What a difference a few years makes. Not only is Russia no longer a target in the criminal investigation, but most Western officials have seemingly lost interest in finding out who was really behind the attack and bringing them to justice.
Maybe that’s because the main investigation of the case, conducted by Germany, has led instead to the upper reaches of the Ukrainian government. Awkward.
Last week a Polish court put a major wrench into the gears of the case, blocking a Ukrainian suspect’s extradition to Germany and ordering him released from custody, with the judge declaring his alleged crime a lawful military action taken that was “justified, rational and just,” and Polish Prime Minister Donald Tusk deeming it “rightly so. The case is closed.”
It’s an odd response to an attack in Sweden and Denmark economic zones that crippled infrastructure partly owned by Europeans (the pipelines were located in the Baltic Sea and brought Russian natural gas to Germany and were 51% Russian owned, with the rest owned by companies in Germany, France, and the Netherlands), an attack once widely denounced by much of the Western establishment. But this is just the latest instance of Polish officials’ disinterest in, if not outright public celebration of, the sabotage.
Probably the best-known instance is former foreign affairs minister and now Deputy Prime Minister Radosław Sikorski’s now-infamous (and since-deleted) “Thank you, USA” tweet, posted mere hours after the attack in September 2022 and accompanied by a photo of the aftermath of the underwater explosion. But you could go back much further.
There are more than half a dozen cables in the WikiLeaks-released tranche of U.S. diplomatic communications that detail the Polish government’s opposition to Nord Stream dating back to the 2000s, including from Sikorski himself, who had served an earlier stint as foreign minister from 2007 to 2014.
In one September 2007 cable, Polish officials laid out their government’s official position that “Poland considers the project as opposing our interest and the general rule of European solidarity.” Another from November that year describes Poland as “among the most vocal opponents of the project,” and that Poles viewed it as the “modern Molotov-Ribbentrop Pact,” referring to the secret deal between Moscow and Berlin in 1939 to carve the country in two.
Poland has been an unwavering opponent of the pipeline ever since, viewing it as a dangerous political project to not just sideline Poland and Ukraine, but make Germany and other Western European powers more dependent on Russian energy.
So it’s not exactly surprising that while much of Europe expressed outrage at the pipeline’s destruction — especially with consensus being for a time that Russia was responsible for destroying its own geopolitical trump card — Polish officials have been somewhere between celebratory and gloating.
“The destruction of Nord Stream, as far as I’m concerned, was a very good thing,” Sikorski told The New Statesman a year later. “The problem with North Stream 2 [the English translation of the pipeline’s name] is not that it was blown up,” tweeted Polish Prime Minister Donald Tusk earlier this month. “The problem is that it was built.”

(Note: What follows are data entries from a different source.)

Calculations on antifluorite lithium oxide with DFT-PBEsol yield a calculated energy gap of 4.82 eV. As measured, Li2O (Fm-3m) has an optical gap of 6.6 eV (optical absorption).

Calculations on MgTlH$_{3}$ in Pm$\bar{3}$m, cubic (+3% (110) biaxial strain) with DFT-PBE yield an average volume per atom of 13.8 Å³/atom.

Calculated properties

At the HSE06 on r²SCAN geometries level, a Ga atom (neighbours O at 1.90, 1.91, 1.93, 1.95 and 1.96 Å; nearest metal Ga at 2.89 Å; 4.76 Å from the defect) at an O vacancy holding one H (charge 0; as H on metal; the missing O was bonded to 2 Ga and 1 Zn; nearest metals Ga at 1.9 Å, Ga at 2.0 Å, Zn at 2.3 Å, Ga at 3.2 Å and Ga at 3.3 Å) in amorphous ternary oxide containing gallium and zinc in a mole ratio of 5 to 1 (remark: a learned potential made the glass; it may ionize in a larger cell; this form is never the stable one in HSE06) shows a site-projected s spin magnetisation (PAW sphere) of 0.002 electrons, a p-electron spin moment of the atom within its PAW sphere of 0.000 electrons and an atomic d spin population ρ_d within the PAW radius of 0.000 electrons.
At the DFT-r2SCAN level, a Ga atom (neighbours O at 1.80, 1.83, 1.83 and 1.89 Å; nearest metal Zn at 2.90 Å; 4.4 Å from the defect) at an O vacancy holding two H (charge +1; as H2; the missing O was bonded to 1 In, 1 Ga and 1 Zn; nearest metals In at 2.1 Å, Zn at 2.4 Å, Zn at 2.9 Å, Ga at 3.0 Å and Ga at 3.2 Å) in amorphous InGaZnO4 (cooled at 3 K/ps) (remark: a learned potential made the glass; it may ionize in a larger cell; this form is never the stable one in HSE06) shows a site-projected s spin magnetisation (PAW sphere) of 0.006 electrons, a p-electron spin moment of the atom within its PAW sphere of 0.006 electrons and an atomic d spin population ρ_d within the PAW radius of 0.001 electrons.
At the DFT-r2SCAN level, an In atom (neighbours O at 2.10, 2.16, 2.18, 2.21, 2.23 and 2.45 Å; nearest metal Ga at 3.18 Å; 4.3 Å from the defect) at an O vacancy (charge +1; the missing O was bonded to 1 In and 2 Ga; nearest metals Ga at 1.8 Å, Ga at 2.0 Å, In at 2.3 Å, In at 3.3 Å and Ga at 3.5 Å) in amorphous ternary oxide containing indium and gallium in a mole ratio of 1 to 2 (remark: a learned potential made the glass; it may ionize in a larger cell; this form is never the stable one in HSE06) shows a site-projected s spin magnetisation (PAW sphere) of 0.005 electrons, a p-electron spin moment of the atom within its PAW sphere of 0.002 electrons and an atomic d spin population ρ_d within the PAW radius of 0.001 electrons.
At the HSE06 on r²SCAN geometries level, a Ga atom (neighbours O at 1.81, 1.84 and 1.90 Å; nearest metal Ga at 2.73 Å; 1.64 Å from the defect) with the most spin in its sphere at an O vacancy (charge +1; the missing O was bonded to 2 Ga and 1 Zn; nearest metals Ga at 1.6 Å, Ga at 1.8 Å, Zn at 2.5 Å, Ga at 3.4 Å and Zn at 3.5 Å) in amorphous In-Ga-Zn-O (In:Ga:Zn = 1:3:6) (remark: a learned potential made the glass; this form is never the stable one in HSE06) shows a site-projected s spin magnetisation (PAW sphere) of 0.054 electrons, a p-electron spin moment of the atom within its PAW sphere of 0.096 electrons and an atomic d spin population ρ_d within the PAW radius of 0.015 electrons.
{"compound": "hexagonal ZrCoSn", "space_group": "P-62m, hexagonal", "system": "119Sn Mössbauer parameters", "method": "DFT (r2SCAN)", "Sn isomer shift relative to CaSnO3 or SnO2 [mm/s]": 1.51, "Sn quadrupole splitting [mm/s]": 0.37, "V_zz(Sn) [×10²¹ V/m²]": -4.45, "asymmetry parameter of the electric field gradient at Sn": 0.10}
{"compound": "rhombohedral Tl2HgSn3Cl8", "space_group": "R3m, rhombohedral", "system": "119Sn Mössbauer parameters", "method": "r2SCAN+rVV10", "Sn isomer shift relative to CaSnO3 or SnO2 [mm/s]": 4.24, "Sn quadrupole splitting [mm/s]": 0.50, "V_zz(Sn) [×10²¹ V/m²]": -5.68, "asymmetry parameter of the electric field gradient at Sn": 0.62}
{"compound": "tetragonal CaMg4Sn2", "space_group": "P4_2/mnm, tetragonal", "system": "119Sn Mössbauer parameters", "method": "DFT (r2SCAN)", "Sn isomer shift relative to CaSnO3 or SnO2 [mm/s]": 1.90, "Sn quadrupole splitting [mm/s]": -0.63, "V_zz(Sn) [×10²¹ V/m²]": 7.23, "asymmetry parameter of the electric field gradient at Sn": 0.53}
{"compound": "cubic CaCo4Sn12", "space_group": "Im-3, cubic", "system": "119Sn Mössbauer parameters", "method": "DFT (r2SCAN)", "Sn isomer shift relative to CaSnO3 or SnO2 [mm/s]": 2.27, "Sn quadrupole splitting [mm/s]": 1.83, "V_zz(Sn) [×10²¹ V/m²]": -21.7}
{"compound": "K4SnO3", "space_group": "Pbca", "system": "119Sn Mössbauer spectrum", "method": "DFT (r2SCAN)", "Sn isomer shift relative to CaSnO3 or SnO2 [mm/s]": 1.75, "Sn quadrupole splitting [mm/s]": 1.38, "V_zz(Sn) [×10²¹ V/m²]": -16.6, "asymmetry parameter of the electric field gradient at Sn": 0.04}
{"compound": "rhombohedral In6Ga8Sn", "space_group": "R-3, rhombohedral", "system": "119Sn Mössbauer parameters", "method": "DFT (r2SCAN)", "Sn isomer shift relative to CaSnO3 or SnO2 [mm/s]": 2.59, "Sn quadrupole splitting [mm/s]": 0.56, "V_zz(Sn) [×10²¹ V/m²]": -6.74, "asymmetry parameter of the electric field gradient at Sn": 0.00}
{"compound": "rhombohedral Sn2Ge4Te7", "space_group": "R-3m, rhombohedral", "system": "119Sn Mössbauer parameters", "method": "r2SCAN+rVV10", "Sn isomer shift relative to CaSnO3 or SnO2 [mm/s]": 2.88}
{"compound": "monoclinic SnBi", "space_group": "C2/m, monoclinic", "system": "119Sn Mössbauer parameters", "method": "r2SCAN+rVV10", "Sn isomer shift relative to CaSnO3 or SnO2 [mm/s]": 2.63, "Sn quadrupole splitting [mm/s]": -0.19, "V_zz(Sn) [×10²¹ V/m²]": 2.22, "asymmetry parameter of the electric field gradient at Sn": 0.56}
{"compound": "AuSnSe4", "space_group": "C2/m", "system": "119Sn Mössbauer spectrum", "method": "r2SCAN+rVV10", "Sn isomer shift relative to CaSnO3 or SnO2 [mm/s]": 1.58, "Sn quadrupole splitting [mm/s]": -0.34, "V_zz(Sn) [×10²¹ V/m²]": 4.14, "asymmetry parameter of the electric field gradient at Sn": 0.05}
{"compound": "SnICl", "space_group": "Pnma", "system": "119Sn Mössbauer spectrum", "method": "r2SCAN+rVV10", "Sn isomer shift relative to CaSnO3 or SnO2 [mm/s]": 3.90, "Sn quadrupole splitting [mm/s]": 0.64, "V_zz(Sn) [×10²¹ V/m²]": -7.29, "asymmetry parameter of the electric field gradient at Sn": 0.64}
{"compound": "V12Al3Sn", "space_group": "Pmmm", "system": "119Sn Mössbauer spectrum", "method": "DFT (r2SCAN)", "Sn isomer shift relative to CaSnO3 or SnO2 [mm/s]": 1.49, "Sn quadrupole splitting [mm/s]": -0.19, "V_zz(Sn) [×10²¹ V/m²]": 2.21, "asymmetry parameter of the electric field gradient at Sn": 0.37}
{"compound": "orthorhombic Li2Sn", "space_group": "Cmcm, orthorhombic", "system": "119Sn Mössbauer parameters", "method": "DFT (r2SCAN)", "Sn isomer shift relative to CaSnO3 or SnO2 [mm/s]": 2.07, "Sn quadrupole splitting [mm/s]": 2.00, "V_zz(Sn) [×10²¹ V/m²]": -23.9, "asymmetry parameter of the electric field gradient at Sn": 0.25}
{"compound": "orthorhombic BaNi5Sn2", "space_group": "Immm, orthorhombic", "system": "119Sn Mössbauer parameters", "method": "DFT (r2SCAN)", "Sn isomer shift relative to CaSnO3 or SnO2 [mm/s]": 1.78, "Sn quadrupole splitting [mm/s]": 1.19, "V_zz(Sn) [×10²¹ V/m²]": -14.0, "asymmetry parameter of the electric field gradient at Sn": 0.41}
{"compound": "rhombohedral Sc2Pd4CuSn", "space_group": "R-3m, rhombohedral", "system": "119Sn Mössbauer parameters", "method": "DFT (r2SCAN)", "Sn isomer shift relative to CaSnO3 or SnO2 [mm/s]": 1.44, "Sn quadrupole splitting [mm/s]": 0.04, "V_zz(Sn) [×10²¹ V/m²]": -0.45, "asymmetry parameter of the electric field gradient at Sn": 0.00}
{"compound": "Mn3Sn2Ge", "space_group": "P6/mmm", "system": "119Sn Mössbauer spectrum", "method": "DFT (r2SCAN)", "Sn isomer shift relative to CaSnO3 or SnO2 [mm/s]": 1.80, "Sn quadrupole splitting [mm/s]": 1.91, "V_zz(Sn) [×10²¹ V/m²]": -23.1, "asymmetry parameter of the electric field gradient at Sn": 0.00}
{"compound": "La2Ir4Ga3Sn", "space_group": "P-4m2", "system": "119Sn Mössbauer spectrum", "method": "DFT (r2SCAN)", "Sn isomer shift relative to CaSnO3 or SnO2 [mm/s]": 1.60, "Sn quadrupole splitting [mm/s]": 0.47, "V_zz(Sn) [×10²¹ V/m²]": -5.63, "asymmetry parameter of the electric field gradient at Sn": 0.00}
{"compound": "Au8Al2Sn", "space_group": "C2/m", "system": "119Sn Mössbauer spectrum", "method": "DFT (r2SCAN)", "Sn isomer shift relative to CaSnO3 or SnO2 [mm/s]": 2.34, "Sn quadrupole splitting [mm/s]": 0.66, "V_zz(Sn) [×10²¹ V/m²]": -7.32, "asymmetry parameter of the electric field gradient at Sn": 0.70}
{"compound": "orthorhombic Mg6AlSn", "space_group": "Amm2, orthorhombic", "system": "119Sn Mössbauer parameters", "method": "DFT (r2SCAN)", "Sn isomer shift relative to CaSnO3 or SnO2 [mm/s]": 2.22, "Sn quadrupole splitting [mm/s]": -0.32, "V_zz(Sn) [×10²¹ V/m²]": 3.44, "asymmetry parameter of the electric field gradient at Sn": 0.82}
{"compound": "tetragonal BaAu3Sn", "space_group": "P4/nmm, tetragonal", "system": "119Sn Mössbauer parameters", "method": "DFT (r2SCAN)", "Sn isomer shift relative to CaSnO3 or SnO2 [mm/s]": 1.76, "Sn quadrupole splitting [mm/s]": -0.40, "V_zz(Sn) [×10²¹ V/m²]": 4.86, "asymmetry parameter of the electric field gradient at Sn": 0.00}
{"compound": "tetragonal SnBi2Te", "space_group": "P4/nmm, tetragonal", "system": "119Sn Mössbauer parameters", "method": "r2SCAN+rVV10", "Sn isomer shift relative to CaSnO3 or SnO2 [mm/s]": 3.39, "Sn quadrupole splitting [mm/s]": 0.50, "V_zz(Sn) [×10²¹ V/m²]": -5.99, "asymmetry parameter of the electric field gradient at Sn": 0.01}
{"compound": "Ca2AuSn", "space_group": "P4/mmm", "system": "119Sn Mössbauer spectrum", "method": "DFT (r2SCAN)", "Sn isomer shift relative to CaSnO3 or SnO2 [mm/s]": 2.22, "Sn quadrupole splitting [mm/s]": 1.71, "V_zz(Sn) [×10²¹ V/m²]": -20.6, "asymmetry parameter of the electric field gradient at Sn": 0.00}
{"compound": "monoclinic Hg3SnTe2F6", "space_group": "C2/m, monoclinic", "system": "119Sn Mössbauer parameters", "method": "r2SCAN+rVV10", "Sn isomer shift relative to CaSnO3 or SnO2 [mm/s]": -0.22, "Sn quadrupole splitting [mm/s]": -0.31, "V_zz(Sn) [×10²¹ V/m²]": 3.72, "asymmetry parameter of the electric field gradient at Sn": 0.04}
{"compound": "ZnSnAs2", "space_group": "P-4m2", "system": "119Sn Mössbauer spectrum", "method": "r2SCAN+rVV10", "Sn isomer shift relative to CaSnO3 or SnO2 [mm/s]": 1.81, "Sn quadrupole splitting [mm/s]": 0.08, "V_zz(Sn) [×10²¹ V/m²]": -0.93, "asymmetry parameter of the electric field gradient at Sn": 0.00}
{"compound": "La2Cu4Ga3Sn", "space_group": "P-4m2", "system": "119Sn Mössbauer spectrum", "method": "DFT (r2SCAN)", "Sn isomer shift relative to CaSnO3 or SnO2 [mm/s]": 1.78, "Sn quadrupole splitting [mm/s]": 1.31, "V_zz(Sn) [×10²¹ V/m²]": -15.8, "asymmetry parameter of the electric field gradient at Sn": 0.00}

Meanwhile, while Germany has been understandably eager to get to the bottom of who was responsible — the switch-off of Russian gas exports to the country that the attack contributed to has sent its energy market reeling, hastening a process of economically ruinous deindustrialization — Poland has not exactly been helpful. As German investigators followed the trail of evidence to Ukrainians and then Poland, which the saboteurs allegedly used as an operating base from which to plan and resource the operation, they were met with resistance from their counterparts in the fellow NATO state, who dismissed the widespread reports of possible Polish complicity as simply Russian propaganda.
By September last year, angry German investigators were privately accusing the Polish government of having sabotaged their probe and engaged in “obstruction of justice.” One former head of Germany’s foreign intelligence agency, the BND, charged outright that it had done so to “to cover up its own involvement in the attack on the pipelines,” because “operations of such dimensions are inconceivable without the approval of the political leaders of the countries involved.”
In other words, the Polish court’s decision to release the leading suspect last Friday is just the capstone to this alleged Polish campaign of obstruction of Germany’s investigation. The judge who ordered the case closed, it should be noted, was not acting in defiance of the official Polish government position, but in deference to it. Polish officials, including Prime Minister Tusk, repeatedly spoke out publicly against the suspect’s extradition in advance of the ruling.
It all adds to mounting tensions between the two NATO allies, tensions that could strain the alliance should evidence ever surface that Germany’s own ally assisted what is essentially a terrorist attack against it. Lucky for everyone involved, the Ukrainian suspect’s release makes it exceedingly unlikely not only that the perpetrators of the attack will face justice, but that the world ever finds out which larger powers, if any, were behind it and for what reason. It’s not farfetched to wonder if that’s by design.